The 2014 Masters will begin tonight with 24 of its 97-strong field contesting for the first time the season’s opening major championship, matching the highest total in the tournament’s history.

If history has taught us something, it is this: debutant winners are about as prevalent at Augusta as female members. In fact, since the Masters’ initial two runs, in 1934 and 1935, only Fuzzy Zoeller has triumphed as a rookie, and that was 35 years ago. Apparently, the only green Augusta holds in high regard is presented at Butler Cabin late on Sunday.

Yet this year has been tipped to break the mould and it has as much to do with prodigious talent as the sheer number of newbies.

Take Jimmy Walker and Patrick Reed, the top two in the 2014 ­FedExCup standings. In the past eight months, each has racked up three PGA Tour victories, making the duo the most decorated first-timers at the Masters since Sam Snead rolled down Magnolia Lane in 1937.
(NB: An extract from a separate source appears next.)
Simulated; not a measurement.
{"formula": "CaLa12Ni6", "space_group": "Im-3", "property": "relaxed structure and formation energy", "method": {"name": "r²SCAN", "program": "dft", "known_error": "On alloys and other crystals with few anions or none in our tests, it missed measured formation enthalpies by 0.05 eV per atom and volumes by 1.5% on average. Its competing phases and elements may have used any of our builds. Put on one zero, their energies agreed within 0.13 meV per atom in nine of ten, but about one magnetic run in fifty ended in another state."}, "notes": ["A learned potential took the relaxation's first steps, and DFT finished it. No distortion of lower symmetry was looked for, except any that an order of spins or orbitals brings, so the crystal may be unstable against one.", "The hull is built from a list of measured and predicted phases of these elements, in the same method. Most of those were relaxed by a learned potential and then loosely by DFT, which in a few left the potential's cell as it was.", "In our tests the cohesive energies of 22 transition metals missed by 0.4 eV per atom on average, and a compound carries its elements' errors in proportion.", "The states at the Fermi level are averaged over about 0.1 eV.", "The formation energy is relative to fcc Ca, double hcp La and ferromagnetic fcc Ni.", "Our list of phases has no other structure of this formula, so none was compared."], "caution": "Some of these results are doubtful; see the notes after them.", "structure": {"cell": {"a": 10.405}, "sites": [["Ca", "2a", 0, 0, 0], ["La", "24g", 0, 0.1864, 0.3198], ["Ni", "12e", 0.1222, 0, 0.5]], "relaxed_in": "r²SCAN", "before_relaxation": {"source": "a calculated one from the Alexandria database", "space_group": "Im-3", "cell": {"a": 10.405}, "sites": [["Ca", "2a", 0, 0, 0], ["La", "24g", 0, 0.1864, 0.3178], ["Ni", "12e", 0.1223, 0, 0.5]]}}, "values": {"formation_energy_eV_per_atom": -0.178, "energy_above_hull_meV_per_atom": 22, "cohesive_energy_eV_per_atom": 4.24, "band_gap_eV": 0.0, "states_at_fermi_level_per_eV_per_atom": 1.33, "unenhanced_sommerfeld_coefficient_mJ_per_K2_per_mol_of_atoms": 3.14, "density_g_per_cm3": 6.07, "volume_Å3_per_atom": 29.64, "magnetic_order": "ferromagnetic", "kind_of_order_is_decided_in_this_method": false, "net_moment_μB_per_formula_unit": 1.65, "dimensions_of_bonding": 3, "is_polar": false, "nearest_neighbours_Å": {"Ni–Ni": 2.54, "La–Ni": 2.74, "Ca–La": 3.85}, "neighbours": {"Ca": "12 La at 3.85 Å [icosahedron]", "La": "3 Ni (1 at 2.74 and 2 at 2.98 Å), 6 La (1 at 3.75, 4 at 3.76 and 1 at 3.88 Å) and 1 Ca at 3.85 Å [1 more Ni at 3.86 Å]", "Ni": "1 Ni at 2.54 Å and 6 La (2 at 2.74 and 4 at 2.98 Å)"}, "lowest_mixture_of_other_formulas": [{"formula": "La7Ni3", "space_group": "P6_3mc", "share_of_atoms": 0.789, "formation_energy_eV_per_atom": -0.2, "structure_is_from": "the Materials Project"}, {"formula": "LaNi", "space_group": "Cmcm", "share_of_atoms": 0.158, "formation_energy_eV_per_atom": -0.264, "structure_is_from": "the Materials Project"}, {"formula": "Ca", "share_of_atoms": 0.053}], "energy_above_that_mixture_meV_per_atom": 22}, "notes_on_the_results": {"notes": ["The relaxed crystal is itself among the listed phases, one from Alexandria.", "The magnetic order is undecided, since a rougher run with opposed spins, which are slight within the atomic spheres, ended near or below parallel spins and wasn't followed up. DFT often gives a metal weak moments that the real one lacks, so this one's may not be real."]}, "run_times": {"relaxation_and_ground_state": ["The learned potential PET-OMat, first guess at the structure, which DFT may not use (19 atoms): 10 s on 4 vCPUs (AMD EPYC).", "r²SCAN single point, 6 runs: from 8 s (19 atoms, 4×4×4 k-mesh, light settings) to 12 min (38 atoms, 32 k-points, spin-polarised, light settings) on 4 vCPUs, summing to 19 min.", "r²SCAN single point (76 atoms, 16 k-points, spin-polarised, light settings): 13 min on 16 vCPUs (Intel Xeon 6975P-C).", "r²SCAN single point (38 atoms, 108 k-points, spin-polarised): 7 s on one H100 GPU.", "r²SCAN relaxation, 2 runs (19 atoms, 5×5×5 k-mesh, spin-polarised, 6 steps): 3.3 to 7.7 min each on 4 vCPUs (Intel Xeon).", "r²SCAN single point with band energies (19 atoms, 6×6×6 k-mesh, bands at 35 k-points, spin-polarised): 9.2 min on 4 vCPUs (Intel Xeon Platinum 8175M).", "Together these used 6.0 vCPU-hours and 7 s of an H100."]}}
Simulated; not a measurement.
{"formula": "Bi2OS2", "space_group": "P4/nmm", "property": "point defect", "of": {"defect": "O vacancy"}, "method": {"name": "DD-RSH-CAM supercell at one k-point, with the atoms held where r²SCAN+rVV10 left them after a search in PBEsol, and corrected for its size", "program": "VASP 6.6.1, with our DFT code for the band gap and the permittivities, and pydefect 0.10.1 for the correction", "known_error": "Seven anion vacancies' levels were 0.2 eV from measured ones on average."}, "notes": ["The remaining notes are on the crystal's structure and ground state.", "The ground state's two gaps alone don't show whether spin–orbit coupling has inverted the bands.", "Without spin–orbit coupling, the gap in r²SCAN+rVV10 of a compound of Pb, Bi or Po can be far wider than the real one, as it is in PbTe and Bi₂Te₃.", "With spin–orbit coupling a gap in r²SCAN+rVV10 is usually too narrow, unless the bands are inverted, so it needn't be nearer the real one than the gap without."], "caution": "Some of these results are doubtful; see the notes after them.", "structure": {"origin_choice": 2, "cell": {"a": 3.948, "c": 13.913}, "sites": [["Bi", "2c", 0.25, 0.25, 0.0898], ["Bi", "2c", 0.25, 0.25, 0.6331], ["O", "2a", 0.75, 0.25, 0], ["S", "2c", 0.25, 0.25, 0.3924], ["S", "2c", 0.25, 0.25, 0.8129]], "relaxed_in": "r²SCAN+rVV10", "starting_structure": "a calculated one from the Materials Project"}, "values": {"host_band_gap_eV": 1.17, "stable_charges": [2, 1, 0], "further_charges_may_be_stable": true, "transition_levels": [{"charges": "+2/+1", "above_valence_band_eV": 1.17, "below_conduction_band_eV": 0.0, "kind": "shallow donor"}, {"charges": "+1/0", "above_valence_band_eV": 1.17, "below_conduction_band_eV": 0.0, "kind": "shallow donor"}]}, "ground_state": {"method": "r²SCAN+rVV10", "program": "our DFT code", "energy_above_hull_meV_per_atom": 0, "magnetic_order": "none"}, "notes_on_the_results": {"notes": ["Charges from +2 to 0 were calculated, in a supercell of 80 atoms whose images lie 11.2 Å apart. There, at one mean-value k-point, away from Γ, VASP relaxed six defect structures with PBEsol, and then, with r²SCAN+rVV10, the best at each charge that the defect held. A relaxation stops, often at its first step in the second functional, once it is predicted to gain under 4 meV more in the first or 8 meV in the second, and that gain is counted. One that runs out of steps may have up to 50 meV left. The size correction (after Kumagai and Oba) uses a static permittivity of 27 to over 200 by axis.", "VASP then ran DD-RSH-CAM on three of the defect's structures and on the perfect cell, with the atoms held. Those are the states that were stable in r²SCAN or might become so, and the hybrid hasn't tested any other charge. The valence-band top is the perfect cell's highest level, moved by r²SCAN's step from its k-point to the true top, and the gap of 1.2 eV is DD-RSH-CAM's by our DFT code. These values leave out spin–orbit coupling, which narrows the ground state's gap by 0.59 eV. DD-RSH-CAM's share of exact exchange falls from 100% at short range to 7% at long range, which is the inverse of the crystal's electronic permittivity, and is half way between at 0.4 Å.", "As the Fermi level rises through the gap, the defect's charge goes from +2 to +1, then 0. (+2/+1) is shallow: no deeper state of its electron was found, and a hydrogen-like model with a calculated band mass of 0.28 free-electron masses binds it by under 0.01 eV. (+1/0) is shallow: no deeper state of its electron was found, and a hydrogen-like model with a calculated band mass of 0.28 free-electron masses binds it by under 0.01 eV. No negative state was found to be stable in the gap.", "Counting from the valence-band top, the study from r²SCAN+rVV10's energies, in HSE06's gap of 1.3 eV, has (+2/+1) shallow, under 0.01 eV from the conduction-band bottom by a hydrogen-like model; (+1/0) shallow, under 0.01 eV from the conduction-band bottom by a hydrogen-like model.", "At a charge of +2, its 4 nearest Bi (at first 2.34 Å away) move about 0.3 Å outwards, and its 4 nearest O (at first 2.79 Å away) move about 0.05 Å inwards.", "In DD-RSH-CAM some of the charge is in a band at a charge of +1, so that state is left out.", "No run was made at a negative charge, since the search stops where PBEsol shows no level of the defect's own for more electrons, so such a state isn't ruled out.", "These further numbers aren't settled. A state at a charge of +1 isn't counted, since some of the charge is in a band. If it is counted, then by DD-RSH-CAM's own states, at +2, +1 and 0, (+2/+1) lies 0.64 eV inside the conduction band. The energy of so spread an electron depends on the cell. At its one k-point, the perfect crystal's lowest empty level lies 0.73 eV above the conduction-band bottom, and the electron gains up to 0.12 eV by exchange with itself.", "The study in r²SCAN has these doubts, which the hybrid hasn't tested. With the Fermi level at the valence-band top, S on O's site and a distant vacancy of S together cost 0.6 eV less, so there this vacancy may turn into such a pair.", "A shallow level's depth isn't the hybrid's own, since the model takes its mass and permittivity from the study in r²SCAN. In our tests on nine oxides of Zn, Cd or main-group metals, DD-RSH-CAM's gap was always wider than the measured one, by 0.7 eV on average. So this gap may be too wide, and levels may lie nearer one edge or both than is given."]}, "run_times": {"this_property": ["Our DFT code, r²SCAN DFPT permittivity and Born charges with their ground state (10 atoms, 128 k-points, 672-point k-mesh for the field's response in a reduced basis): 7.5 min on 16 vCPUs (AMD EPYC).", "Our DFT code, RPA@r²SCAN dielectric matrix at one q-point with its ground state (10 atoms, 4 k-points, 905 empty bands, 150 eV screening cutoff): 28 s on 16 vCPUs (Intel Xeon).", "Our DFT code, DD-RSH-CAM single point (10 atoms, 98 k-points): 39 s on 16 vCPUs (Intel Xeon).", "Our DFT code, DD-RSH-CAM's screened stand-in single point with band energies (10 atoms, 98 k-points, bands at 2 k-points): 58 s on 16 vCPUs (Intel Xeon).", "Our DFT code, r²SCAN single point, 2 runs (10 atoms): 5 s (50 k-points) and 6 s (196 k-points) on 4 vCPUs.", "Our DFT code, r²SCAN single point with band energies, 7 runs (10 atoms): from 5 s (50 k-points, bands at 7 k-points) to 9 s (50 k-points, bands at 10 k-points) on 4 vCPUs, summing to 52 s.", "Our DFT code, HSE06 single point with band energies (10 atoms, 98 k-points, bands at 2 k-points): 31 s on 16 vCPUs (AMD EPYC).", "Our DFT code, r²SCAN DFPT Γ-point phonons, permittivity and Born charges with their ground state (10 atoms, 128 k-points, 672-point k-mesh for the field's response in a reduced basis): 4.5 min on 16 vCPUs (AMD EPYC).", "Our DFT code, r²SCAN DFPT Γ-point phonons with their ground state (10 atoms, 400 k-points): 4.0 min on 16 vCPUs (AMD EPYC).", "pydefect, finite-size charge corrections, 8 runs: 3 to 4 s each on 4 vCPUs (AMD EPYC), summing to 28 s.", "Its runs, timed or not, include those on the perfect crystal, and the semilocal search for the defect's structures."]}}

Walker and Reed have a stellar support cast, too. Harris English, Jordan Spieth and Victor Dubuisson, all ranked within the world’s top 36, may have not clocked too many miles on golf’s main circuits, but all three have a professional title already under their belt. English has multiple wins, as does Jonas Blixt, another taking in his maiden Masters.

They are just the tip of the iceberg. Of the 24 debutants, 11 know what it takes to win on tour. Adam Scott, the defending champion, this week nominated the “usual suspects” to challenge for his green jacket, then added, “but the usual suspects are growing rapidly on tour”.

Undeniably, it is a remarkable time in golf, yet the Masters is a remarkable beast. Experience, especially across what is perhaps the game’s most nuanced track, is key. Again, it is borne out by the statistics: the average age of past winners is 32.66 years, suggesting relative veterans, who know the lay of the land, hold an advantage. Around Augusta, placement is as precious as power.

Only three players under 25 have clinched the Masters and it is an impressive roll call, one that requires only forenames: Jack (1963), Seve (1980) and Tiger (1997).

Reed, English, Spieth and Dubuisson, the torchbearers for the new brigade, are all age 24-and-under, as is Rory McIlroy, the favourite, although he is competing in his sixth Masters.

So while the rookies’ abilities are undoubted, history indicates it is Augusta know-how that counts most, and if there is a tournament fastened tight to tradition, it is this one.